Ken Russell: The Great Composers/The Great Passions 2016. GB. Blu-ray/DVD dual format. BFI. 210/198 mins, £22.99 each.
About the reviewer: John Hill is Professor of Media at Royal Holloway, University of London. Hill’s research and writing has focused on a variety of areas including film and television history, national and regional cinemas, the film industry, film policy and the politics of film and television. He is the author of Sex, Class and Realism: British Cinema 1956-63 (1986), British Cinema in the 1980s (1999), Cinema and Northern Ireland: Film, Culture and Politics (2006) and Ken Loach: The Politics of Film and Television (2011), as well as co-editor (with Christophe Van Eecke and Karel Vanhaesebrouck) of a special issue of the Journal of British Cinema and Television on Ken Russell (2015). He is currently leading the AHRC-funded research project on The History of Forgotten Television Drama in the UK.
The work of the British film director Ken Russell (1927-2011) has tended to divide critical opinion. This is evident, for example, in the reactions to many of his most famous feature films – such as The Music Lovers (1970), The Devils (1971), Mahler (1974) and Tommy (1975) – which have either been applauded for their visual zest and departure from the norms of British social realism or denigrated for their lack of restraint, vulgarity and bad taste. This has also affected how Russell’s preceding career in television has been understood. On the one hand, Russell’s work for television has been regarded as primarily an ‘apprenticeship’ for the feature film work to follow; on the other hand, Russell’s work for cinema has been held to constitute something of a ‘fall from grace’ once he was free of the disciplines that working for the BBC had provided.
However, for a long time, such arguments have relied upon a relatively slender evidence base given the difficulty of actually seeing the full range of work for which Russell was responsible at the BBC. The BFI did release Elgar (1962) and Song of Summer (1968) about the composer Delius, in the early 2000s but the majority of the works in these two new collections - The Debussy Film (1965), Always on Sunday (1965), Isadora (1966) and Dante's Inferno (1968) - are released on DVD in the UK for the first time, having previously only been available in the US due to copyright issues.
As such, they provide a significant – though not comprehensive - introduction to the range and quality of the material made by Russell for television during this period.

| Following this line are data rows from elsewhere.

- RbAu$_{3}$Si (R3, #146), As$_\text{Si}$ center, on 1 of 7 sublattice sites: SevenNet-l3i5 (machine-learned potential) substitution energy E$_{sub}$ 0.0 eV
- 1T-PdSe2 (P-3m1), Sn substituting for Pd, 1 in 9: r2SCAN (remark: doubtful: it includes the strain energy of another functional's geometry) substitution energy E$_{sub}$ 0.0 eV
- wurtzstannite Cu$_{2}$ZnSnS$_{4}$, Nb$_\text{Sn}$ center, on 1 of 4 sublattice sites: r2SCAN substitution energy E$_{sub}$ -1.0 eV
- Bi$_{2}$Sb$_{2}$Te$_{3}$ (R$\bar{3}$m, #166), Pb$_\text{Bi}$ center, on 1 of 8 sublattice sites: MS1 (remark: doubtful: it includes the strain energy of another functional's geometry) substitution energy E$_{sub}$ 0.3 eV
- anorpiment (As$_{2}$S$_{3}$) (P$\bar{1}$, #2), Cd$_\text{As}$ center (site 1 of 4), on 1 of 16 sublattice sites: r2SCAN+D3(BJ) (remark: doubtful: it includes the strain energy of another functional's geometry) substitution energy E$_{sub}$ 0.8 eV
- Pt$_{2}$Ni$_{3}$CuAl$_{6}$ (Cm, #8), Ag$_\text{Pt}$ center (next to 8 Al, 1 Cu, 4 Ni and 1 Pt), on 1 of 6 sublattice sites: HSE06 (remark: doubtful: it includes the strain energy of another functional's geometry) substitution energy E$_{sub}$ 2.5 eV
- Ge$_{5}$Si$_{7}$ (P$\bar{4}$m2, #115), Sn$_\text{Si}$ center (site 1 of 4), on 1 of 28 sublattice sites: HSE06 substitution energy E$_{sub}$ 0.4 eV
- Gd$_{3}$InO$_{6}$ (R$\bar{3}$, #148), Pb$_\text{In}$ center (site 2 of 2), on 1 of 4 sublattice sites: PBEsol substitution energy E$_{sub}$ 2.1 eV
- ordered Ga$_{0.125}$Al$_{0.875}$As (Amm2, #38), Cd$_\text{Al}$ center (site 4 of 4), on 1 of 21 sublattice sites: AM05 (remark: doubtful: it includes the strain energy of another functional's geometry) substitution energy E$_{sub}$ 1.4 eV
- MgCu$_{5}$O$_{8}$ (I$\bar{4}$m2, #119), Au$_\text{Cu}$ center (4-fold site), on 1 of 10 sublattice sites: r2SCAN (remark: not the ground state; doubtful: this method may have relaxed the cell to another structure than the given one) substitution energy E$_{sub}$ 2.6 eV
- Sr$_{2}$Ta$_{2}$O$_{7}$ (Cmcm, #63), Y$_\text{Sr}$ center (12-fold site), on 1 of 8 sublattice sites: PET-OMat-S (machine-learned potential) substitution energy E$_{sub}$ -0.1 eV
- Ba$_{3}$W$_{2}$O$_{9}$ (R$\bar{3}$c, #167), Mg$_\text{W}$ center, on 1 of 4 sublattice sites: AM05 (remark: doubtful: it includes the strain energy of another functional's geometry) substitution energy E$_{sub}$ 9.2 eV
- Ga$_{8}$PAs$_{6}$Sb (Pm, #6), Bi$_\text{As}$ center (site 6 of 6), on 1 of 12 sublattice sites: LDA (remark: doubtful: it includes the strain energy of another functional's geometry) substitution energy E$_{sub}$ 1.1 eV
- Cu$_{2}$CdSiSe$_{4}$ (Pmn2$_{1}$, #31), O$_\text{Se}$ center (site 2 of 3), on 1 of 16 sublattice sites: r2SCAN substitution energy E$_{sub}$ -1.5 eV
- CuBC$_{4}$N$_{4}$ (P$\bar{4}$3m, #215), In$_\text{Cu}$ center, on 1 of 4 sublattice sites: PBEsol substitution energy E$_{sub}$ 4.5 eV
- C15 NbCo$_{2}$, Ti$_\text{Co}$ center, on 1 of 16 sublattice sites: MACE-MPA-0 (machine-learned potential) substitution energy E$_{sub}$ -0.3 eV
- Sc6MoAs2 (P-62m), Lu substituting for Sc (12-fold site), 1 in 18: PBEsol substitution energy E$_{sub}$ 0.4 eV
- Hg2Zn2SeTe3 (R3m), As substituting for Se, 1 in 4: MACE-MPA-0 (machine-learned potential) substitution energy E$_{sub}$ 0.9 eV
- PtTe (R$\bar{3}$m, #166), W$_\text{Pt}$ center, on 1 of 14 sublattice sites: PET-OMat-S (machine-learned potential) (remark: doubtful: it includes the strain energy of another functional's geometry) substitution energy E$_{sub}$ 1.7 eV
- Ni$_{2}$AuGa (P4/mmm, #123), Pb$_\text{Ga}$ center, on 1 of 8 sublattice sites: HSE06 substitution energy E$_{sub}$ 1.5 eV
- Pt$_{2}$PdAl (P4/mbm, #127), Hg$_\text{Al}$ center, on 1 of 8 sublattice sites: r2SCAN+SOC substitution energy E$_{sub}$ 2.7 eV
- ordered Hf$_{0.75}$Ti$_{0.25}$C (C2/m, #12), Zr$_\text{Ti}$ center, on 1 of 6 sublattice sites: PBEsol substitution energy E$_{sub}$ -0.1 eV
- SrNi$_{2}$Ga$_{2}$ (Cmme, #67), Pd$_\text{Ni}$ center (5-fold site), on 1 of 12 sublattice sites: HSE06 substitution energy E$_{sub}$ -1.2 eV
- monoclinic Ag$_{2}$CO$_{3}$, Ni$_\text{C}$ center, on 1 of 6 sublattice sites: r2SCAN (remark: doubtful) substitution energy E$_{sub}$ 3.8 eV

Russell joined the BBC in 1959 when he was recruited to make short films (shot on 35mm) for the arts magazine programme Monitor (1958-65) and then its replacement Omnibus (1967-2002). His first contribution to Monitor was a 12-minute film on the poet John Betjeman, Poet’s London (1959) but was swiftly followed by a dizzying range of programmes concerned with composers, painters, writers and performers that both extended and subverted the very idea of the arts documentary.
For while they were labelled documentaries (or ‘television biographies’), the main impulse underlying Russell’s films lay in the direction of drama and authorial self-expression. This, in turn, led to recurring debates within the BBC and the press about the legitimacy of mixing ‘fact’ and ‘fiction’ in such works and the ‘fairness’ of how artists and composers were treated. Although Russell was permitted to make use of actors, initially they did not, as may be seen in Elgar, speak and the use of close-ups was also avoided. The turning-point, in this regard, might be said to have been reached with The Debussy Film which took advantage of the conceit of making a film about a film unit making a film about Debussy to circumvent the restrictions on the use of actors.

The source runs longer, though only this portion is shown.